October 1: The Source of Lost Joy
I confess that I was not much of a Vatican-watcher in my first eight years after being confirmed in the Catholic Church in 2010. I remember with fondness Pope Francis’s visit to the United States in 2015—he arrived to New York, where I was then living, on September 25—and the promulgation of Laudato Si’ earlier that year, but for the most part my relationship with current ecclesial events was confined to scanning The Tablet, the newspaper of the Brooklyn Diocese, along with my local parish bulletin and the odd copy of the Catholic Worker.
Once, speaking with my spiritual father about some now-forgotten dustup over diocesan politics and how it had soured my view of this supposedly celestial, transcendent institution, he looked me square in the eye and said, “Michael, go for Christ.” He didn’t need to say “go to Mass for Christ”: the meaning was clear, even with the elision, just as the meaning of his hand slowly clutching into a fist was meant to evoke holding fast to Christ’s garment. And the two together, word and gesture, were clearer still: pay no mind to the pettiness of clerical maneuvering; focus instead on forging a bond with Christ, effected through the sacrament, and don’t let go.
Many years later, part of me still subscribes to this view. But it begs the question: where does one’s personal relationship with Christ end and collective relationship with “the church” begin? An ecclesiologist could likely give me a succinct answer, but I am not an ecclesiologist—I am a layperson, grappling with the question through images and intuitions, arriving at something like what the Dutch theologian Edward Schillebeekx said: “The living community is the only real reliquary of Christ.”
The church, for me, is a fluid organism; it slips past borders, it whispers itself through cracks in doctrine and dogma to regather itself where we least expect it. I will often use my imagination. I will picture it as a monastery without walls, or listen to Coptic hymns and transport myself to another one of its endless niches aligned in space and time. I have no problem in attending an Orthodox vespers service on Saturday and a Catholic Mass on Sunday—to me, they are complementary perspectives on the one Christ, whose church is the field of action in the formation of his Mystical Body. It is part testing ground, part para-society: society as it might see itself were the bonds of human fellowship founded on their spiritual reality rather than simple expediency.
For the past three years, the Synod on Synodality and the notion of the synodal process it has set forth have given us ample opportunity to expand our view of what the church is and could be. I keep coming back to that invitation in the Vademecum, the handbook for the initial phase of the Synod released in September 2021, for the baptized “to hear the voices of other people in their local context, including people who have left the practice of the faith, people of other faith traditions, people of no religious belief.” This, to me, is the realization of the post–Vatican II ideal of communio, where part of the church’s ministry to the world is listening to and learning from what it has to teach. The image of the church here feathers out like a spot of watercolor, not overtaking or blotting out, but rather blending with others in a permeation of grace. The whole landscape is enriched in a way described by the Nox et Tenebrae, the hymn of the Office of Hours for Wednesday Lauds: “The world appears in colored hue / Bright in the glory of the day”.

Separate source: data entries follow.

Read every value below as a machine-learned estimate of what the stated method would give, not as a calculation or measurement. Some random noise has been added.

The ML-predicted r2SCAN functional places the dopant segregation energy (positive if the dopant prefers the semiconductor interior to every interface site) for Au at an interstitial site at the interface of ScRh (relaxed from COD 2310892) on Si(001) (remark: an idealized interface) at -2.40 eV.
According to ML-predicted HSE06, the pairing energy (isolated neutral defects minus neutral pair, positive if bound) for an extra W atom between lattice sites directly beside Ge substituting for Si in silicon equals about 0.0 eV.
For the neutral-pair binding energy (positive when the pair is more stable than its separate neutral parts) for the Sb-on-S substitution with the Pd interstitial as its nearest neighbour in bulk 2H-WS2, the ML-predicted HSE06 value is 1.0 eV.
Evaluating the relaxed separation work (lower of the values for leaving the impurity on the film or on the substrate) for the Pt(111)/A-type sesquioxide-type La2O3(0001) boundary decorated with a sheet density of 5.3e14 N atoms per cm² (remark: not checked against measurements) with ML-predicted r2SCAN gives 0.7 J/m².
In the case of the Sb_O substitutional defect with a single Cr interstitial as its nearest neighbour in tetragonal SrTiO3, the binding energy (separated minus paired, all defects neutral) from ML-predicted HSE06 is 3.4 eV.
Within ML-predicted r2SCAN+rVV10, the work of separation after relaxation for the Sb(0001)/Ta-ended Ta2N(10-11) (ε-Fe2N structure) interface after the addition of N at a dose of 7.1e14 cm^-2 (remark: this method has passed no lab check, and failed one on pairs that react) comes to about 0.7 J/m2.

Surrogate-model predictions

ML-HSE06 gives Mg(Si)–Bi(Si) in 4H-carborundum [P63mc] an Eb for n-type limit, EF = Ec (positive if bound) of -0.43 eV. estimated HSE06 predicts that Ca on Al's site next to Fe on Al's site in wurtzite AlN [P63mc] has an Eb for Ca(Al)^{+} + Fe(Al)^{0} → (Ca(Al)–Fe(Al))^{+} (positive if bound) of 0.44 eV. ML-estimated HSE06 gives Co(i)–Y(Zr) in m-zirconium(IV) oxide an Eb for Y(Zr)^{-} + Co(i)^{+} → (Y(Zr)–Co(i))^{0} (positive if bound) of 0.4 eV. estimated HSE06 gives Li(i)–Ga(Ge) in zinc-blende Si0.5Ge0.5 (ordered alloy) an Eb for Ga(Ge)^{-} + Li(i)^{+} → (Ga(Ge)–Li(i))^{0} (positive if bound) of 0.47 eV. estimated HSE06 gives Te(i) migration in bulk 2H-tungsten(IV) selenide [P63/mmc] (neutral) a migration barrier of 1.19 eV. surrogate HSE06 gives Fe(i)–Be(i) in diamond cubic elemental silicon [Fd-3m] an Eb for Be(i)^{0} + Fe(i)^{0} → (Be(i)–Fe(i))^{0} (positive if bound) of 0.63 eV. ML-HSE06 predicts that V(O)–Ba(Al) in theta-aluminum(III) oxide [C2/m] (remark: shallow levels aren't counted) has a (3+/2+) defect level below the bottom of the conduction band of 6.56 eV. ML-estimated HSE06 predicts that Li(i)–Hf(Si) in β-trisilicon tetranitride [P63/m] has an Eb for Hf(Si)^{0} + Li(i)^{-} → (Hf(Si)–Li(i))^{-} (positive if bound) of 1.65 eV. estimated r2SCAN gives Be(i) migration in orthorhombic disilicon dinitride oxide [Cmc21] (neutral) a migration barrier of 0.75 eV. surrogate r2SCAN gives vacancy-assisted diffusion of substitutional Ca on Si sites in fluorite-type cobalt disilicide [Fm-3m] a migration barrier of 2.27 eV. ML-HSE06 predicts that F(i)–Br(O) in monoclinic hafnium(IV) oxide [P21/c] (remark: shallow levels aren't counted) has a (2+/0) defect level above the top of the valence band of 1.42 eV. estimated HSE06 gives Sb on Ga's site next to Ta on Ga's site in beta-Ga2O3 [C2/m] (remark: shallow levels aren't counted) a (+/0) defect level above the top of the valence band of 3.86 eV. ML-HSE06 predicts that La(Ga)–As(Zn) in monoclinic indium gallium zinc oxide [P2/m] (ordered alloy) has an Eb for As(Zn)^{3+} + La(Ga)^{0} → (As(Zn)–La(Ga))^{3+} (positive if bound) of 0.25 eV. estimated r2SCAN predicts that Ga(i) migration in bulk 2H-moly disulfide [P63/mmc] (+3 charge state) has a migration barrier of 1.14 eV. surrogate HSE06 gives Lu(Si)–Li(Si) in α-quartz silicon(IV) oxide an Eb for Li(Si)^{3-} + Lu(Si)^{-} → (Li(Si)–Lu(Si))^{4-} (positive if bound) of -1.78 eV. surrogate r2SCAN predicts that F(i) migration in C54 titanium disilicide [Fddd] has a migration barrier of 0.9 eV.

Estimated by a model fitted to DFT

formula	method	remark	work of separation [J/m²]
cubic ZnS(100) with a cubic HfB12(100) overlayer	ML-predicted r2SCAN+rVV10	this method failed a lab check: work of separation	1.6
monoclinic NbAs2(001) with a tetragonal Nb3B2(100) overlayer	ML-predicted r2SCAN+rVV10	-	3.8
rhombohedral Cs2O(0001) with a hexagonal CrSb(10-10) overlayer	ML-predicted r2SCAN+rVV10	this method failed a lab check: work of separation	0.5
orthorhombic Si2N2O(110) with a cubic Nb3Sn(110) overlayer	ML-predicted r2SCAN+rVV10	this method failed a lab check: work of separation	2.7
cubic C(100) with a tetragonal ZrSiSe(001) overlayer	ML-predicted r2SCAN+rVV10	this method failed a lab check: work of separation	1.9
cubic AlP(110) with a hexagonal SrPd5(0001) overlayer	ML-predicted r2SCAN+rVV10	this method failed a lab check: work of separation	2.5
hexagonal NbSi2(10-11) with a tetragonal MnIr(110) overlayer	ML-predicted r2SCAN+rVV10	-	4
hexagonal Al5C3N(0001) with a cubic ScPd3(111) overlayer	ML-predicted r2SCAN+rVV10	this method failed a lab check: work of separation	1.9
trigonal CaMg2Bi2(0001) with a cubic YSe(100) overlayer	ML-predicted r2SCAN+rVV10	this method failed a lab check: work of separation	0.7
orthorhombic Ca2Sn(001) with a hexagonal GaN(10-10) overlayer	ML-predicted r2SCAN+rVV10	-	1.6
tetragonal TiAl(101) with a hexagonal LaZn5(11-21) overlayer	ML-predicted r2SCAN+rVV10	-	2.7
P63/mmc ScTe(10-10) on Pm-3m CoAl(110)	ML-predicted r2SCAN+rVV10	-	1.3
orthorhombic SrGa2Te4(010) with a cubic K2PdCl6(111) overlayer	ML-predicted r2SCAN+rVV10	-	0.5
cubic LaP(100) with a tetragonal Ni3P(110) overlayer	ML-predicted r2SCAN+rVV10	this method failed a lab check: work of separation	1.8
orthorhombic FeSe2(001) with an α2-Ti3Al(10-10) overlayer	ML-predicted r2SCAN+rVV10	this method failed a lab check: work of separation	3.9
tetragonal CuAlS2(110) with a hexagonal NiAs(10-10) overlayer	ML-predicted r2SCAN+rVV10	this method failed a lab check: work of separation	1.1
Surrogate-model predictions

According to ML-predicted HSE06, Ti_i^+2 in SiC (3C) has a hopping barrier for long-range diffusion of 2.58 eV.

Estimated by a model fitted to DFT

We ran ML-HSE06 on the 1NN complex of the Mn interstitial with a vacant Hf site in m-HfO2 (remark: shallow levels aren't counted) and found that its transition level for +2/+1 relative to the VBM is 1.68 eV. We ran estimated HSE06 on a nearest-neighbor pair of Re at a Si site and N in place of one C atom in 4H-SiC (space group P63mc) (remark: shallow levels aren't counted) and found that its transition level for +2/+1 relative to the VBM is 1.09 eV. We ran ML-estimated HSE06 on Fe_i in the +2 charge state in Al2O3 (θ-phase) and found that its long-range migration barrier is 0.56 eV. When Na on Si's site next to S on O's site in α-quartz SiO2 is calculated with ML-predicted HSE06, the binding energy of the -1 complex is 4.19 eV.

These calculated values have been blurred a little, so none is exact

Calculations on a Zr–F defect pair (Zr(Al)–F(O)) in alpha-alumina with approximate HSE06 yield a transition level below conduction band (-1/-2) of 0.72 eV. With approximate HSE06, we obtain for a Zr–Sc defect pair (Zr(Hf)–Sc(Hf)) in orthorhombic hafnium oxide [Pca2_1] a binding energy (positive if they attract) (between neutral defects) of 0.75 eV. With approximate HSE06, we obtain for a Sr–C defect pair (Sr(Zr)–C(O)) in m-zirconia a transition level above valence band (-1/-2) of 4.3 eV. With approximate HSE06, we obtain for a Hf–Hf defect pair (Hf(Si)–Hf(Si)) in low quartz (silica) a binding energy (positive if they attract) (Hf_Si(0) + Hf_Si(0) + h⁺ → Hf_Si–Hf_Si(+1)) of 0.47 eV. Calculations on a Mn–Mg defect pair (Mn(Ga)–Mg(Ga)) in hexagonal gallium nitride with approximate HSE06 yield a transition level above valence band (+1/0) of 0.78 eV. With approximate HSE06, we obtain for a Ti–Ga defect pair (Ti(Al)–Ga(Al)) in wurtzite aluminum nitride [P6_3mc] a binding energy (positive if they attract) (Ga_Al(0) + Ti_Al(0) → Ga_Al–Ti_Al(0)) of -0.14 eV. With approximate HSE06, we obtain for the Sb–vacancy pair (V(Si)–Sb(Si)) in silicon-I (remark: the host may rearrange around v_Si(-2)) a binding energy (positive if they attract) (Sb_Si(+1) + v_Si(-2) + e⁻ → Sb_Si–v_Si(-2)) of 1.79 eV. Calculations on a W–N defect pair (W(Hf)–N(O)) in monoclinic HZO [Pc] (an ordered alloy) with approximate HSE06 (remark: a level of N_O–W_Hf may be missing) yield a binding energy (positive if they attract) (between neutral defects) of 2.64 eV.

For the next two weeks, I will be in Rome under the auspices of Today’s American Catholic to cover the proceedings of the Synod. In addition to these guiding images, I go with a guiding question, or rather a series of interrelated questions: What has fired my interest in the church these past several years? How do I relate to it? How am I a part of it? In thinking about that line—perhaps nonexistent after all—where conformity to Christ within the heart opens to the world, I receive partial instruction from monk and bishop Erik Varden, who describes such a heart as “a tent of meeting.” This carries me back to the continental stage of the Synod in 2022, when the call of the prophet Isaiah to “enlarge the space of your tent” (Is 54:2) echoed through the subsequent round of consultations.
The tent as church as human heart, the church as a kind of societal leaven that lifts and aerates through relationships—these are good ways to begin to conceive of where we’re going, but a line I keep coming back to, a line that I hold within the tabernacle of my own “tent of meeting,” comes from Georges Bernanos’s Diary of a Country Priest: “The mission of the Church is to discover the source of lost joy.” In a way it’s the simplest and clearest distillation of ecclesiology I’ve yet encountered, and its profound implication—that there is a lost joy, and that it has a source and can be recovered—is the animating principle of this month’s reportage.
Michael Centore
Editor, Today’s American Catholic
Thanks Michael, for setting the stage. My faith is fixed on the eternal instant of the suffering, death, and resurrection of Jesus, the new covenant of a universe infused love, and the human struggles in the emergence of the new heaven and the new earth. May the Synod and Synodal outcomes contribute boldly to these evolving realities.